▸ Things to do
1. Decide whether each statement below agrees with the forum thread. Answer yes or no for each, and quote the exact words of the thread that settle it.
(a) The function returns NULL on error.
(b) The reply puts the whole function inside a spoiler tag.
(c) When no BPF filter is available, the function picks a socket at random.
2. List every parameter of the function reuseport_select_sock that the comment block in the forum thread describes.
3. According to the reply in the forum thread, why did the code in the original post lose a few bits?

▸ Passage
Why check sk_state here?
Does sk_state be changed somewhere else?

any help will be appreciated:D
 


JasKinasis

Well-Known Member
The code in the above has lost a few bits thanks to your failure to include code-tags.

I've just tracked down the routine in question and copy/pasted the whole function - for reference - And put it in a spoiler tag to keep it out of the way.
C:
/**
* reuseport_select_sock - Select a socket from an SO_REUSEPORT group.
* @sk: First socket in the group.
* @hash: When no BPF filter is available, use this hash to select.
* @skb: skb to run through BPF filter.
* @hdr_len: BPF filter expects skb data pointer at payload data. If
* the skb does not yet point at the payload, this parameter represents
* how far the pointer needs to advance to reach the payload.
* Returns a socket that should receive the packet (or NULL on error).
*/
struct sock *reuseport_select_sock(struct sock *sk,
u32 hash,
struct sk_buff *skb,
int hdr_len)
{
struct sock_reuseport *reuse;
struct bpf_prog *prog;
struct sock *sk2 = NULL;
u16 socks;

rcu_read_lock();
reuse = rcu_dereference(sk->sk_reuseport_cb);

/* if memory allocation failed or add call is not yet complete */
if (!reuse)
goto out;

prog = rcu_dereference(reuse->prog);
socks = READ_ONCE(reuse->num_socks);
if (likely(socks)) {
/* paired with smp_wmb() in reuseport_add_sock() */
smp_rmb();

if (!prog || !skb)
goto select_by_hash;

if (prog->type == BPF_PROG_TYPE_SK_REUSEPORT)
sk2 = bpf_run_sk_reuseport(reuse, sk, prog, skb, hash);
else
sk2 = run_bpf_filter(reuse, socks, prog, skb, hdr_len);

select_by_hash:
/* no bpf or invalid bpf result: fall back to hash usage */
if (!sk2) {
int i, j;

i = j = reciprocal_scale(hash, socks);
while (reuse->socks[i]->sk_state == TCP_ESTABLISHED) {
i++;
if (i >= reuse->num_socks)
i = 0;
if (i == j)
goto out;
}
sk2 = reuse->socks[i];
}
}

out:
rcu_read_unlock();
return sk2;
}
EXPORT_SYMBOL(reuseport_select_sock);

And we're interested in this little snippet of it here:
C:
i = j = reciprocal_scale(hash, socks);
while (reuse->socks[i]->sk_state == TCP_ESTABLISHED) {
i++;
if (i >= reuse->num_socks)
i = 0;
if (i == j)
goto out;
}
sk2 = reuse->socks[i];
}
}

out:
rcu_read_unlock();
return sk2;
}
Unless I'm reading any of this incorrectly - It looks to me as if it's going through an array of sockets in the reuse struct that are all connected to a certain port. It loops through all of them and checks each sockets state.

▸ Data for review
Calculations on the (100) facet of monoclinic In₂Se (space group C2/m, No. 12) (slab thickness = 9.1 Å) with DFT-PBEsol yield a mean distance to the nearest neighbour of 2.854 Å, a distance between the film's outermost nuclei of 7.225 Å and a shortest distance between two atoms of 2.685 Å. Calculations on the (001) surface of Ta4TiC5 (space group Immm) (7.8 Å film) with DFT (r2SCAN) yield a mean distance to the nearest neighbour of 2.151 Å, a distance between the film's outermost nuclei of 6.252 Å and a shortest distance between two atoms of 2.088 Å.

ordered Zr0.5Ti0.5Cu in P4/mmm, #123 by MACE-MPA-0 (machine-learned potential) -> volume 16.1 A^3/atom
Th2Co3Au in P-6m2, #187 by DFT-PBEsol -> volume 18.9 A^3/atom
half-Heusler TiFeSb by DFT-PBEsol -> volume 16.9 A^3/atom
ordered SrHf0.5Zr0.5O3 in I4/m, #87 by DFT (LDA) -> volume 13.2 A^3/atom
Ge3C2 in Cm, #8 by PET-OMAD-S (machine-learned potential) -> volume 13.7 A^3/atom
C54 titanium disilicide in Fddd, #70 by DFT-PBE -> volume 14.2 A^3/atom [measured: volume = 14.14 Å³/atom (diffraction)]
ordered Cs0.5Rb0.5Br in P4/mmm, #123 by SevenNet-l3i5 (machine-learned potential) -> volume 39.8 A^3/atom
ordered Sc0.75Al0.25N in P-43m, #215 by DFT-PBEsol -> volume 13.2 A^3/atom
KLiNb2O6 in R3 by DFT-PBEsol -> volume 12.4 A^3/atom
In3NAs2 in Imm2, #44 by WC -> volume 23.7 A^3/atom
orthorhombic indium monosulfide in Pnnm, #58 by DFT-r2SCAN -> volume 24.9 A^3/atom [measured: volume = 23.29 Å³/atom (diffraction)]
trisodium oxybromide (Na3OBr) in Pm-3m, #221 by PW91 -> volume 19.7 A^3/atom
B2 LiAg by DFT-PBE -> volume 16.0 A^3/atom [measured: volume = 15.90 Å³/atom (diffraction)]
ordered Si0.75Ge0.25O2 in P3, #143 by DFT-PBEsol -> volume 15.7 A^3/atom
NaLi3H4 in Pm-3m by DFT-PBEsol -> volume 9.6 A^3/atom
ordered Mg0.25Zn0.75O in Imm2, #44 by rigid-ion Morse (force field) -> volume 10.9 A^3/atom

▸ Solution set
1.
(a) Yes: "Returns a socket that should receive the packet (or NULL on error)."
(b) Yes: "And put it in a spoiler tag to keep it out of the way."
(c) No: "@hash: When no BPF filter is available, use this hash to select."

2. sk, hash, skb, hdr_len

3. The original poster failed to include code-tags.